There’s a move into B minor around this time, a key that was visited the last two times out. There are several feints in the direction of an Elastic Ping Pong jam; Phil plays the lick aty 5:00, and again more strongly at 5:50, but then he goes wandering. The band hovers around him for a while, and then they recede and Phil takes over. I’ve marked this as a Philo Stomp, a throwback to 1972, although it varies a bit from the iterations of the previous Fall. Phil calls the band back with the Elastic Ping Pong riff and this time they launch into the jam, but it doesn’t last much longer than a minute before they wander off somewhere else.
At 12:15 they get into a three-note thing that we’ve heard before, haven’t we? Perhaps my colleagues will remember where. This sends Garcia off on a remarkable picking excursion, but this doesn’t last long either before they slow it down and slide into the main theme, and thence to the verse.
Coming off the back of the verse, they get right back into a place that’s similar to the very beginning of the intro jam, with a lot of momentum but not much forward movement in terms of motives. It gets a little spacier as it goes, with Garcia going to the wah but playing drawn-out lines with it, keeping them in the jam rather than moving toward a meltdown yet, until the sequence that begins, after a rather deliberate series of chords from Lesh, at 18:50. At this point Garcia starts playing what could be the lead-in to a Tiger jam, and Weir joins him. Lesh starts playing a fuzzy bass line, keeping things spacey for the nonce. A loose jam develops, with Garcia playing Tiger-like stuff, and Weir getting into some funky rhythms.

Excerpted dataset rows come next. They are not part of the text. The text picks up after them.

Computed values

| crystal | space group | system | method | remark | result |
|---|---|---|---|---|---|
| Li2SiWO6 | R-3 | R-3 order with 0% unlike pairs | r2SCAN meta-GGA | - | energy relative to the R3 ordering 185.8 meV/atom |
| Rb2NiBr5 | I4mm | - | r2SCAN meta-GGA | - | magnetic moment per atom 0.1 μ_B/atom |
| Ru4NiSi5 | C2/m | - | SevenNet-l3i5 (machine-learned potential) | - | compression modulus 286 GPa |
| Ti5Mo3 | P4/mmm | - | r2SCAN meta-GGA | - | cell volume per atom 16 Å³ per atom |
| ZrPt7 | Fm-3m | -1.5% uniaxial strain along [111] | MACE-MPA-0 (machine-learned potential) | - | cell volume per atom 16 Å³ per atom |
| Sn2CoNi9 | P4/mmm | - | DFT (PBEsol) | - | D(E) averaged from about 0.4 eV below to about 0.4 eV above EF 1.015 states/eV per atom; electron spin polarization in an energy window around EF -44.96 %; largest on-site spin moment 1.876 μB |
| Ni12AlP3 | P4/mmm | - | r²SCAN+rVV10 | - | ΔEf -0.3 eV atom⁻¹ |
| inverse Heusler Ti2FeGa | - | - | BLYP | doubtful: it includes the strain energy of another functional's geometry | ΔEf -0.1 eV atom⁻¹ |
| In4NPAs2 | P3m1 | - | DFT (PBEsol) | - | D(E) averaged from about 0.2 eV below to about 0.2 eV above EF 0.107 states/eV per atom |
| α-Sr2CrO4 | I4/mmm | - | DFT-LDA | - | D(E) averaged from about 0.2 eV below to about 0.2 eV above EF 0.394 states/eV per atom; electron spin polarization in an energy window around EF 87.95 %; largest on-site spin moment 1.626 μB |
| IrAl5 | P4/mmm | - | PET-OMat-S (machine-learned potential) | - | ΔEf -0.3 eV atom⁻¹ |
| NaCa2AlSe4 | I-42m | - | DFT (PBEsol) | - | theoretical direct gap Eg,dir 2.442 eV |
| IrPt2PdSi4 | Pm | - | DFT (PBEsol) | - | cell volume per atom 15 Å³ per atom |
| HfAuGa | P-62m | - | AM05 | - | D(E) averaged from about 0.2 eV below to about 0.2 eV above EF 0.579 states/eV per atom |
| Ga4Al3As7 | C2 | C2 order with 62% unlike pairs | GFN1-xTB (tight binding) | - | Hill shear modulus 29.00 GPa; Young's modulus E in the Hill approximation 75.10 GPa; VRH Poisson's ratio 0.295; calculated Vickers hardness (empirical relation) 4.379 GPa; isotropic aggregate VP 4.673 km s⁻¹; transverse acoustic velocity vT in polycrystalline form 2.520 km s⁻¹ |
| ZnNbF6 | Fm-3m | -1.5% biaxial strain in the (001) plane, other dimensions held | TM | - | theoretical energy band gap 0.0 eV |
| NbV5 | P-3m1 | - | MACE-MPA-0 (machine-learned potential) | - | compression modulus 173 GPa |
| SrPdCuZn | R3m | on the lattice of SrNiCuZn | HSE12s | - | D(E) averaged from about 0.2 eV below to about 0.2 eV above EF 0.343 states/eV per atom; mean Fermi velocity ⟨vF⟩ 7.593 10⁵ m/s |
| Rb3K2CuAsP | R-3m | R-3m order with 0% unlike pairs | DFT (PBEsol) | - | ΔEf -0.3 eV atom⁻¹ |
| CdPb3S3Se | Pmmm | - | DFT (PBEsol) | - | cell volume per atom 25 Å³ per atom |
| RhCu5 | P-3m1 | - | TM | doubtful: it includes the strain energy of another functional's geometry | ΔEf 0.0 eV atom⁻¹ |
| WAs | Pnma | on the lattice of WP | r2SCAN meta-GGA | - | average nearest-neighbor distance 2.473 Å; average As-site bond length (8 nearest neighbors) 2.573 Å |
| C3Cl3N3 | C2/c | - | HSE06+D3(BJ) | - | theoretical energy band gap 5.3 eV |
| LaFePdSb2 | P4/nmm | - | r2SCAN meta-GGA | - | D(E) averaged from about 0.2 eV below to about 0.2 eV above EF 0.739 states/eV per atom |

At 21:30 Godchaux reasserts himself on the Rhodes, and the jam has a unique flavor.
21:58 brings a more decisive shift into Tiger mode, and this then simmers down into a rather spacey meltdown. By around 24:00 they’re in an exotic place, bursting with wild energy. Godchaux’s Rhodes adds to the sense of uniqueness throughout, as there’s a different palate of sounds than usual. They don’t seem to want to stick around these environs though, and as the jam disperses in waves of feedback Garcia starts strumming He’s Gone.
This is a perfectly fine Dark Star as far as it goes. There are rumblings of new sounds and new forces, but at the same time they don’t seem to have sufficient patience to let things develop to the extent that they could. So while this is very good, there are glimmerings of something more that is not quite allowed to develop.